* What you have to do
The reply has to contain each record exactly as written.
*** Records for processing ***
Relaxed structures: Cd2SnGeAs4

One point defect at a time was put into Cd2SnGeAs4: Cd vacancy (site 1 of 2); Cd vacancy (site 2 of 2). The perfect cell has 32 atoms. Its lattice was held, and the atoms relaxed.

Cd2SnGeAs4 (I-4), relaxed in BEEF-vdW (VASP):
{"group": "I-4", "cell": {"a": 6.188, "c": 11.927}, "sites": [["As", "8g", 0.233, 0.7363, 0.3696], ["Cd", "2a", 0, 0, 0], ["Cd", "2d", 0, 0.5, 0.75], ["Ge", "2c", 0, 0.5, 0.25], ["Sn", "2b", 0, 0, 0.5]]}

Cd2SnGeAs4 (I-4), relaxed in LDA (CP2K):
{"group": "I-4", "cell": {"a": 5.967, "c": 11.559}, "sites": [["As", "8g", 0.2353, 0.737, 0.3697], ["Cd", "2a", 0, 0, 0], ["Cd", "2d", 0, 0.5, 0.75], ["Ge", "2c", 0, 0.5, 0.25], ["Sn", "2b", 0, 0, 0.5]]}

A neutral Cd vacancy (site 1 of 2) in Cd2SnGeAs4 (I-4), 32-atom cell, relaxed in r2SCAN (our DFT code):
{"group": "I-4", "cell": {"a": 8.568, "c": 23.354}, "sites": [["As", "8g", 0.0116, 0.7485, 0.3176], ["As", "8g", 0.0145, 0.2532, 0.5659], ["As", "8g", 0.0149, 0.7526, 0.8156], ["As", "8g", 0.0225, 0.2283, 0.0553], ["Cd", "2b", 0, 0, 0.5], ["Cd", "2c", 0, 0.5, 0.25], ["Cd", "2d", 0, 0.5, 0.75], ["Cd", "8g", 0.235, 0.7543, 0.1199], ["Ge", "8g", 0.2432, 0.2498, 0.1229], ["Sn", "4e", 0, 0, 0.2519], ["Sn", "4f", 0, 0.5, 0.0015]]}

A neutral Cd vacancy (site 1 of 2) in Cd2SnGeAs4 (I-4), 32-atom cell, relaxed in PBEsol (our DFT code):
{"group": "I-4", "cell": {"a": 8.516, "c": 23.334}, "sites": [["As", "8g", 0.0093, 0.7464, 0.3184], ["As", "8g", 0.0102, 0.2531, 0.5661], ["As", "8g", 0.0122, 0.7514, 0.8159], ["As", "8g", 0.0251, 0.2206, 0.0526], ["Cd", "2b", 0, 0, 0.5], ["Cd", "2c", 0, 0.5, 0.25], ["Cd", "2d", 0, 0.5, 0.75], ["Cd", "8g", 0.2293, 0.7548, 0.1186], ["Ge", "8g", 0.2436, 0.2501, 0.1225], ["Sn", "4e", 0, 0, 0.2527], ["Sn", "4f", 0, 0.5, 0.003]]}

A neutral Cd vacancy (site 1 of 2) in Cd2SnGeAs4 (I-4), 32-atom cell, relaxed in BEEF-vdW (VASP):
{"group": "I-4", "cell": {"a": 8.751, "c": 23.855}, "sites": [["As", "8g", 0.0112, 0.7483, 0.318], ["As", "8g", 0.0132, 0.254, 0.566], ["As", "8g", 0.014, 0.753, 0.8157], ["As", "8g", 0.0256, 0.2254, 0.0535], ["Cd", "2b", 0, 0, 0.5], ["Cd", "2c", 0, 0.5, 0.25], ["Cd", "2d", 0, 0.5, 0.75], ["Cd", "8g", 0.2309, 0.7546, 0.119], ["Ge", "8g", 0.2436, 0.2497, 0.1229], ["Sn", "4e", 0, 0, 0.2523], ["Sn", "4f", 0, 0.5, 0.002]]}

A neutral Cd vacancy (site 1 of 2) in Cd2SnGeAs4 (I-4), 32-atom cell, relaxed in LDA (CP2K):
{"group": "I-4", "cell": {"a": 8.439, "c": 23.118}, "sites": [["As", "8g", 0.0103, 0.7466, 0.3184], ["As", "8g", 0.0109, 0.2534, 0.5661], ["As", "8g", 0.0117, 0.7524, 0.8157], ["As", "8g", 0.0237, 0.2203, 0.0519], ["Cd", "2b", 0, 0, 0.5], ["Cd", "2c", 0, 0.5, 0.25], ["Cd", "2d", 0, 0.5, 0.75], ["Cd", "8g", 0.2299, 0.7541, 0.1188], ["Ge", "8g", 0.2427, 0.2489, 0.1222], ["Sn", "4e", 0, 0, 0.253], ["Sn", "4f", 0, 0.5, 0.0022]]}

A neutral Cd vacancy (site 2 of 2) in Cd2SnGeAs4 (I-4), 32-atom cell, relaxed in r2SCAN (our DFT code):
{"group": "I-4", "cell": {"a": 8.568, "c": 23.354}, "sites": [["As", "8g", 0.0001, 0.2379, 0.8122], ["As", "8g", 0.0005, 0.2331, 0.3099], ["As", "8g", 0.0016, 0.7339, 0.0608], ["As", "8g", 0.0046, 0.7528, 0.5493], ["Cd", "2a", 0, 0, 0], ["Cd", "2c", 0, 0.5, 0.25], ["Cd", "2d", 0, 0.5, 0.75], ["Cd", "8g", 0.2373, 0.2474, 0.6209], ["Ge", "4e", 0, 0, 0.2478], ["Ge", "4f", 0, 0.5, 0.0002], ["Sn", "8g", 0.242, 0.7519, 0.6225]]}

A neutral Cd vacancy (site 2 of 2) in Cd2SnGeAs4 (I-4), 32-atom cell, relaxed in PBEsol (our DFT code):
{"group": "I-4", "cell": {"a": 8.516, "c": 23.334}, "sites": [["As", "8g", 0.0008, 0.265, 0.0609], ["As", "8g", 0.0012, 0.7592, 0.8129], ["As", "8g", 0.0021, 0.7658, 0.3098], ["As", "8g", 0.0044, 0.7595, 0.5471], ["Cd", "2a", 0, 0, 0], ["Cd", "2c", 0, 0.5, 0.25], ["Cd", "2d", 0, 0.5, 0.75], ["Cd", "8g", 0.2341, 0.2473, 0.6201], ["Ge", "4e", 0, 0, 0.2468], ["Ge", "4f", 0, 0.5, 0.5003], ["Sn", "8g", 0.2413, 0.7531, 0.6221]]}

A neutral Cd vacancy (site 2 of 2) in Cd2SnGeAs4 (I-4), 32-atom cell, relaxed in BEEF-vdW (VASP):
{"group": "I-4", "cell": {"a": 8.751, "c": 23.855}, "sites": [["As", "8g", 0.0001, 0.7671, 0.3098], ["As", "8g", 0.0006, 0.239, 0.8126], ["As", "8g", 0.0018, 0.7341, 0.061], ["As", "8g", 0.0051, 0.7549, 0.548], ["Cd", "2a", 0, 0, 0], ["Cd", "2c", 0, 0.5, 0.25], ["Cd", "2d", 0, 0.5, 0.75], ["Cd", "8g", 0.2361, 0.2473, 0.6206], ["Ge", "4e", 0, 0, 0.2472], ["Ge", "4f", 0, 0.5, 0.0006], ["Sn", "8g", 0.2415, 0.7529, 0.6225]]}

A neutral Cd vacancy (site 2 of 2) in Cd2SnGeAs4 (I-4), 32-atom cell, relaxed in LDA (CP2K):
{"group": "I-4", "cell": {"a": 8.439, "c": 23.118}, "sites": [["As", "8g", 0.0003, 0.2653, 0.0609], ["As", "8g", 0.0004, 0.759, 0.8132], ["As", "8g", 0.0016, 0.7659, 0.3099], ["As", "8g", 0.0051, 0.7607, 0.5468], ["Cd", "2a", 0, 0, 0], ["Cd", "2c", 0, 0.5, 0.25], ["Cd", "2d", 0, 0.5, 0.75], ["Cd", "8g", 0.2339, 0.2473, 0.62], ["Ge", "4e", 0, 0, 0.2467], ["Ge", "4f", 0, 0.5, 0.5005], ["Sn", "8g", 0.2415, 0.7534, 0.6219]]}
*** End of Records for processing ***
* Your response
Relaxed structures: Cd2SnGeAs4

One point defect at a time was put into Cd2SnGeAs4: Cd vacancy (site 1 of 2); Cd vacancy (site 2 of 2). The perfect cell has 32 atoms. Its lattice was held, and the atoms relaxed.

Cd2SnGeAs4 (I-4), relaxed in BEEF-vdW (VASP):
{"group": "I-4", "cell": {"a": 6.188, "c": 11.927}, "sites": [["As", "8g", 0.233, 0.7363, 0.3696], ["Cd", "2a", 0, 0, 0], ["Cd", "2d", 0, 0.5, 0.75], ["Ge", "2c", 0, 0.5, 0.25], ["Sn", "2b", 0, 0, 0.5]]}

Cd2SnGeAs4 (I-4), relaxed in LDA (CP2K):
{"group": "I-4", "cell": {"a": 5.967, "c": 11.559}, "sites": [["As", "8g", 0.2353, 0.737, 0.3697], ["Cd", "2a", 0, 0, 0], ["Cd", "2d", 0, 0.5, 0.75], ["Ge", "2c", 0, 0.5, 0.25], ["Sn", "2b", 0, 0, 0.5]]}

A neutral Cd vacancy (site 1 of 2) in Cd2SnGeAs4 (I-4), 32-atom cell, relaxed in r2SCAN (our DFT code):
{"group": "I-4", "cell": {"a": 8.568, "c": 23.354}, "sites": [["As", "8g", 0.0116, 0.7485, 0.3176], ["As", "8g", 0.0145, 0.2532, 0.5659], ["As", "8g", 0.0149, 0.7526, 0.8156], ["As", "8g", 0.0225, 0.2283, 0.0553], ["Cd", "2b", 0, 0, 0.5], ["Cd", "2c", 0, 0.5, 0.25], ["Cd", "2d", 0, 0.5, 0.75], ["Cd", "8g", 0.235, 0.7543, 0.1199], ["Ge", "8g", 0.2432, 0.2498, 0.1229], ["Sn", "4e", 0, 0, 0.2519], ["Sn", "4f", 0, 0.5, 0.0015]]}

A neutral Cd vacancy (site 1 of 2) in Cd2SnGeAs4 (I-4), 32-atom cell, relaxed in PBEsol (our DFT code):
{"group": "I-4", "cell": {"a": 8.516, "c": 23.334}, "sites": [["As", "8g", 0.0093, 0.7464, 0.3184], ["As", "8g", 0.0102, 0.2531, 0.5661], ["As", "8g", 0.0122, 0.7514, 0.8159], ["As", "8g", 0.0251, 0.2206, 0.0526], ["Cd", "2b", 0, 0, 0.5], ["Cd", "2c", 0, 0.5, 0.25], ["Cd", "2d", 0, 0.5, 0.75], ["Cd", "8g", 0.2293, 0.7548, 0.1186], ["Ge", "8g", 0.2436, 0.2501, 0.1225], ["Sn", "4e", 0, 0, 0.2527], ["Sn", "4f", 0, 0.5, 0.003]]}

A neutral Cd vacancy (site 1 of 2) in Cd2SnGeAs4 (I-4), 32-atom cell, relaxed in BEEF-vdW (VASP):
{"group": "I-4", "cell": {"a": 8.751, "c": 23.855}, "sites": [["As", "8g", 0.0112, 0.7483, 0.318], ["As", "8g", 0.0132, 0.254, 0.566], ["As", "8g", 0.014, 0.753, 0.8157], ["As", "8g", 0.0256, 0.2254, 0.0535], ["Cd", "2b", 0, 0, 0.5], ["Cd", "2c", 0, 0.5, 0.25], ["Cd", "2d", 0, 0.5, 0.75], ["Cd", "8g", 0.2309, 0.7546, 0.119], ["Ge", "8g", 0.2436, 0.2497, 0.1229], ["Sn", "4e", 0, 0, 0.2523], ["Sn", "4f", 0, 0.5, 0.002]]}

A neutral Cd vacancy (site 1 of 2) in Cd2SnGeAs4 (I-4), 32-atom cell, relaxed in LDA (CP2K):
{"group": "I-4", "cell": {"a": 8.439, "c": 23.118}, "sites": [["As", "8g", 0.0103, 0.7466, 0.3184], ["As", "8g", 0.0109, 0.2534, 0.5661], ["As", "8g", 0.0117, 0.7524, 0.8157], ["As", "8g", 0.0237, 0.2203, 0.0519], ["Cd", "2b", 0, 0, 0.5], ["Cd", "2c", 0, 0.5, 0.25], ["Cd", "2d", 0, 0.5, 0.75], ["Cd", "8g", 0.2299, 0.7541, 0.1188], ["Ge", "8g", 0.2427, 0.2489, 0.1222], ["Sn", "4e", 0, 0, 0.253], ["Sn", "4f", 0, 0.5, 0.0022]]}

A neutral Cd vacancy (site 2 of 2) in Cd2SnGeAs4 (I-4), 32-atom cell, relaxed in r2SCAN (our DFT code):
{"group": "I-4", "cell": {"a": 8.568, "c": 23.354}, "sites": [["As", "8g", 0.0001, 0.2379, 0.8122], ["As", "8g", 0.0005, 0.2331, 0.3099], ["As", "8g", 0.0016, 0.7339, 0.0608], ["As", "8g", 0.0046, 0.7528, 0.5493], ["Cd", "2a", 0, 0, 0], ["Cd", "2c", 0, 0.5, 0.25], ["Cd", "2d", 0, 0.5, 0.75], ["Cd", "8g", 0.2373, 0.2474, 0.6209], ["Ge", "4e", 0, 0, 0.2478], ["Ge", "4f", 0, 0.5, 0.0002], ["Sn", "8g", 0.242, 0.7519, 0.6225]]}

A neutral Cd vacancy (site 2 of 2) in Cd2SnGeAs4 (I-4), 32-atom cell, relaxed in PBEsol (our DFT code):
{"group": "I-4", "cell": {"a": 8.516, "c": 23.334}, "sites": [["As", "8g", 0.0008, 0.265, 0.0609], ["As", "8g", 0.0012, 0.7592, 0.8129], ["As", "8g", 0.0021, 0.7658, 0.3098], ["As", "8g", 0.0044, 0.7595, 0.5471], ["Cd", "2a", 0, 0, 0], ["Cd", "2c", 0, 0.5, 0.25], ["Cd", "2d", 0, 0.5, 0.75], ["Cd", "8g", 0.2341, 0.2473, 0.6201], ["Ge", "4e", 0, 0, 0.2468], ["Ge", "4f", 0, 0.5, 0.5003], ["Sn", "8g", 0.2413, 0.7531, 0.6221]]}

A neutral Cd vacancy (site 2 of 2) in Cd2SnGeAs4 (I-4), 32-atom cell, relaxed in BEEF-vdW (VASP):
{"group": "I-4", "cell": {"a": 8.751, "c": 23.855}, "sites": [["As", "8g", 0.0001, 0.7671, 0.3098], ["As", "8g", 0.0006, 0.239, 0.8126], ["As", "8g", 0.0018, 0.7341, 0.061], ["As", "8g", 0.0051, 0.7549, 0.548], ["Cd", "2a", 0, 0, 0], ["Cd", "2c", 0, 0.5, 0.25], ["Cd", "2d", 0, 0.5, 0.75], ["Cd", "8g", 0.2361, 0.2473, 0.6206], ["Ge", "4e", 0, 0, 0.2472], ["Ge", "4f", 0, 0.5, 0.0006], ["Sn", "8g", 0.2415, 0.7529, 0.6225]]}

A neutral Cd vacancy (site 2 of 2) in Cd2SnGeAs4 (I-4), 32-atom cell, relaxed in LDA (CP2K):
{"group": "I-4", "cell": {"a": 8.439, "c": 23.118}, "sites": [["As", "8g", 0.0003, 0.2653, 0.0609], ["As", "8g", 0.0004, 0.759, 0.8132], ["As", "8g", 0.0016, 0.7659, 0.3099], ["As", "8g", 0.0051, 0.7607, 0.5468], ["Cd", "2a", 0, 0, 0], ["Cd", "2c", 0, 0.5, 0.25], ["Cd", "2d", 0, 0.5, 0.75], ["Cd", "8g", 0.2339, 0.2473, 0.62], ["Ge", "4e", 0, 0, 0.2467], ["Ge", "4f", 0, 0.5, 0.5005], ["Sn", "8g", 0.2415, 0.7534, 0.6219]]}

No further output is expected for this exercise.